About this task: Exactly as they appear, copy the lines from the start of the entries below to the line containing "56.32 Å³/atom (diffraction)]", both ends included.

Entries supplied:
First-principles data

* NbS2 [Cm]: PBE+D3(BJ) volume per atom 18.5 Å^3/atom
* monoclinic ordered Hf0.75Zr0.25Te0.25SSe0.75 [Cm]: PBE+D3(BJ) volume per atom 23.8 Å^3/atom
* orthorhombic Co3 Fe2 Ni3 [Pmmm]: MEAM (force field) volume per atom 11.3 Å^3/atom
* tetragonal ordered ZnSe0.5S0.5 [P-4m2]: DFT-PBE volume per atom 21.8 Å^3/atom
* CaMgGe [F-43m]: DFT-PBE volume per atom 26.1 Å^3/atom
* CsYCdN2 [P222]: DFT-PBEsol volume per atom 25.1 Å^3/atom
* bcc strontium: DFT (LDA) volume per atom 47.8 Å^3/atom [measured: Sr (Fm-3m): volume = 56.32 Å³/atom (diffraction)]
* cubic Co1 Cu3 [Pm-3m]: EAM (force field) volume per atom 11.6 Å^3/atom
* orthorhombic Ge1 Si1 Ta1 [Fdd2]: DFT (LDA) volume per atom 14.8 Å^3/atom
* tetragonal Hf1 S1 Si1 [P4/nmm]: RPBE volume per atom 17.1 Å^3/atom [measured: volume = 16.52 Å³/atom (diffraction)]
* tetragonal Ba1 O6 Pb1 Zr2 [P4/mmm]: SevenNet-l3i5 (machine-learned potential) volume per atom 15.2 Å^3/atom
* orthorhombic Li4GeO4 (lithium orthogermanate) [Cmcm]: LAK volume per atom 9.7 Å^3/atom [measured: volume = 9.60 Å³/atom (diffraction)]
* cubic CuSe (copper(II) selenide) [F-43m]: DFT-r2SCAN volume per atom 20.1 Å^3/atom [measured: CuSe (P63/mmc): volume = 19.31 Å³/atom (diffraction)]
* zinc-blende cadmium selenide [F-43m]: SevenNet-l3i5 (machine-learned potential) volume per atom 29.9 Å^3/atom [measured: CdSe (P63mc): volume = 28.05 Å³/atom (diffraction)]
* TaMoSe4 [C2/m]: PBE+D3(BJ) volume per atom 20.4 Å^3/atom
* monoclinic ordered W0.5Mo0.5SSe [Cm]: r2SCAN+rVV10 volume per atom 19.5 Å^3/atom
* monoclinic SiC (silicon carbide) [Cm]: Tersoff (force field) volume per atom 11.1 Å^3/atom [measured: SiC (24-layer polytype, R3m): volume = 10.37 Å³/atom (diffraction)]
* tetragonal ordered Rb0.5K0.5NbO3 [P4/mmm]: DFT-PBEsol volume per atom 12.9 Å^3/atom
* monoclinic ordered Hf0.5Zr0.5O2 [P21/m]: DFT-PBEsol volume per atom 10.9 Å^3/atom
* rhombohedral ordered Mg0.5Zn0.5SiO3 [R3]: rigid-ion Morse (force field) volume per atom 9.2 Å^3/atom
* orthorhombic Ge4 O16 Si2 Sn1 Ti1 [Pmm2]: DFT-r2SCAN volume per atom 9.4 Å^3/atom
* monoclinic Hf2 N8 Pb1 Si3 [C2]: PET-MAD-S 1.6 (machine-learned potential) volume per atom 12.0 Å^3/atom
* rhombohedral ordered NiGe0.25Si0.75 [R3]: DFT-r2SCAN volume per atom 11.5 Å^3/atom
* rhombohedral Au1 Pd1 [R-3m]: EAM (force field) volume per atom 15.8 Å^3/atom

Expected answer:
First-principles data

* NbS2 [Cm]: PBE+D3(BJ) volume per atom 18.5 Å^3/atom
* monoclinic ordered Hf0.75Zr0.25Te0.25SSe0.75 [Cm]: PBE+D3(BJ) volume per atom 23.8 Å^3/atom
* orthorhombic Co3 Fe2 Ni3 [Pmmm]: MEAM (force field) volume per atom 11.3 Å^3/atom
* tetragonal ordered ZnSe0.5S0.5 [P-4m2]: DFT-PBE volume per atom 21.8 Å^3/atom
* CaMgGe [F-43m]: DFT-PBE volume per atom 26.1 Å^3/atom
* CsYCdN2 [P222]: DFT-PBEsol volume per atom 25.1 Å^3/atom
* bcc strontium: DFT (LDA) volume per atom 47.8 Å^3/atom [measured: Sr (Fm-3m): volume = 56.32 Å³/atom (diffraction)]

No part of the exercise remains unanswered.